See Denny Hansen's comments in your other thread. Pretty much any new AR from a reputable manufacturer will be headspaced because of the way the gun is designed. Even your backyard gunsmith can't really screw up that one. The only time I've seen headspace issues on an AR is from parts that were badly worn or completely out-of-spec.

if I get a flattop with a front sight, will I have to get a special scope mount so I don't see the front sight when I look through the scope? Or, should I go with a weaver gas block and a flip up front sight?

Depends on the distance to front sight post and type of optic. Any scope over 4x will work on pretty much any AR because the front sight post is inside the focal length of the scope. It will show up as maybe a faint grey shadow at worst. Probably, it will not be visible at all. At lower powers, the sight tower will be more visible (maybe a dark grey blur). At 1x, the front sight tower will be clearly visible of course.

Unless you plan to go with a low or no magnification optic, the front sight tower wil not be an issue. If you do go with a no-magnification optic the front sight tower will block some of the field of view; but it will also allow you to use the front sights without removing the optic (called co-witnessing). Some people like this for the immediate backup it provides to a battery powered optic. Others prefer the extra uncluttered field of view a fold-down front sight provides.

At low-magnification (1.5-2x) you won't be able to see the sights; but they might blur enough of the bottom part of the scope that it bugs you.
 
The only real disadvantage of buying properly assembled uppers and lowers seperately, and sticking them together, is that you don't get the factory warranty on the complete rifle.
That's not always true. Rock River has the same lifetime warrantee on their upper and lower halves as they do on complete rifles. They'd likely cover individual parts as well, but obviously you'd have to disassemble and replace them.

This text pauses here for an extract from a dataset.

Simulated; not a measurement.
{"formula": "Ca3Au2Sn", "space_group": "P4/mmm", "property": "band gap", "method": {"name": "HSE06, without phonons or spin–orbit coupling", "program": "dft", "known_error": "In our tests HSE06 closed several narrow gaps, of up to 0.3 eV, and an optical one of 0.75 eV. A zero can also be false where the real crystal has a lower symmetry."}, "structure": {"cell": {"a": 3.617, "c": 11.437}, "sites": [["Ca", "1a", 0, 0, 0], ["Ca", "2g", 0, 0, 0.3158], ["Au", "2h", 0.5, 0.5, 0.1592], ["Sn", "1d", 0.5, 0.5, 0.5]], "relaxed_in": "r²SCAN", "starting_structure": "a calculated one from the Alexandria database"}, "values": {"band_gap_eV": 0.0, "band_gap_with_spin_orbit_eV": null}, "ground_state": {"method": "r²SCAN", "program": "dft", "energy_above_hull_meV_per_atom": 35, "band_gap_eV": 0.0, "band_gap_with_spin_orbit_eV": 0.0, "magnetic_order": "none"}, "notes_on_the_results": {"notes": ["HSE06 with spin–orbit coupling wasn't run, since so plain a metal would have no gap with it either."]}, "run_times": {"this_property": ["HSE06 single point with band energies (6 atoms, 128 k-points, bands at 4 k-points): 58 s on 16 vCPUs (AMD EPYC)."]}}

http://www.rockriverarms.com
 
uppers and lowers coming from rock river?

If you buy them seperately you may have to work on them to get the upper to fit on the lower as they may be to tight.

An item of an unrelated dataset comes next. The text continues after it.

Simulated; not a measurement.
{"formula": "KSbF4", "space_group": "Pmmn", "property": "lattice thermal conductivity", "of": {"temperature_K": 300}, "method": {"name": "the phonons' Boltzmann equation by relaxation times, with three-phonon and isotope scattering, and wave-like tunnelling between branches, on forces from r²SCAN", "program": "The DFT code and phono3py 4.13, with our own scripts for the force constants", "known_error": "In our tests near 300 K, some in PBEsol, crystals that were too anharmonic for this method or had imaginary modes came out at 0.3 to 4 times the measured value."}, "notes": ["An element's sites are numbered in the order in which the structure lists them.", "Wavevectors q are in the reciprocal axes of the conventional cell.", "The values leave out spin–orbit coupling.", "The remaining notes are on the crystal's structure and ground state.", "The gap of a halide in r²SCAN is typically 25 to 35% too narrow, by our tests."], "caution": "Some of these results are doubtful; see the notes after them.", "structure": {"origin_choice": 2, "cell": {"a": 11.538, "b": 16.164, "c": 4.542}, "sites": [["K", "4c", 0, 0, 0], ["K", "4e", 0.25, 0.1332, 0.3908], ["Sb", "4e", 0.25, 0.5958, 0.5718], ["Sb", "4f", 0.4998, 0.25, 0.9452], ["F", "4e", 0.25, 0.5398, 0.9524], ["F", "4f", 0.0787, 0.25, 0.3297], ["F", "8g", 0.0959, 0.651, 0.8104], ["F", "8g", 0.117, 0.1587, 0.8793], ["F", "8g", 0.1319, 0.5082, 0.482]], "relaxed_in": "r²SCAN", "starting_structure": "a measured one from the Crystallography Open Database"}, "values": {"conductivity_W_per_m_K": null}, "ground_state": {"method": "r²SCAN", "program": "dft", "energy_above_hull_meV_per_atom": 0, "magnetic_order": "none"}, "notes_on_the_results": {"notes": ["The conductivity isn't settled, since the fitted force constants give imaginary phonons, among them one of 12i cm⁻¹ at q = (1/2, 1/2, 1/2) (in the Brillouin zone of Pmmn), with 57% of its kinetic energy on F (37% on F3 and 11% on F1) and 39% on Sb (22% on Sb2 and 17% on Sb1), so the crystal may be unstable at 0 K in this method, though the error from the fit or the k-points can be as large in a soft mode.", "With the imaginary modes simply left out, phono3py gives 0.65 W/(m K) at 300 K, as a mean over directions, with principal values from 0.52 to 0.79. That is by relaxation times and tunnelling, and without four-phonon scattering. It may be far off, and counts as no value. In our test in DFT, five real crystals with modes of up to 110i cm⁻¹ came out at 0.3 to 1.9 times their measured conductivities.", "Its harmonic spectrum, by frozen waves, leaves it unsettled whether any mode is imaginary. The lowest came out at 8i cm⁻¹ at q = (1/2, 1/2, 1/2)."]}, "run_times": {"this_property": ["Drawing of randomly displaced supercells: 3 s on 4 vCPUs (AMD EPYC).", "r²SCAN single point, 40 runs: from 12 s (144 atoms, 1 k-point) to 1.7 min (240 atoms, 2 k-points) on 16 vCPUs, summing to 26 min.", "r²SCAN DFPT permittivity and Born charges with their ground state (48 atoms, 12 k-points, further k-points of its own for the field's response): 65 s on 16 vCPUs (Intel Xeon).", "phono3py, harmonic phonons, after a fit of force constants to given forces (48 atoms, 99 q-points): 3.6 min on 16 vCPUs (AMD EPYC).", "phono3py, phonon Boltzmann transport by relaxation times with three-phonon scattering, after a fit of force constants to given forces (48 atoms, 99 q-points): 7.0 min on 16 vCPUs (AMD EPYC).", "Together these used 10 vCPU-hours."]}}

At the factory they have al;ot of them to match together so its not a major concern for them.

Most of the fitting comes into play with the rear lug being to tight. easy fix.

AS far as worring about slop between the upper and lower If its really bothering me I will just tear a simple paster in half and put one half piece on each side of the lower and snap it back together. Nice and tight now.

Usually do not mess with it but have done it once in awhile just for kicks.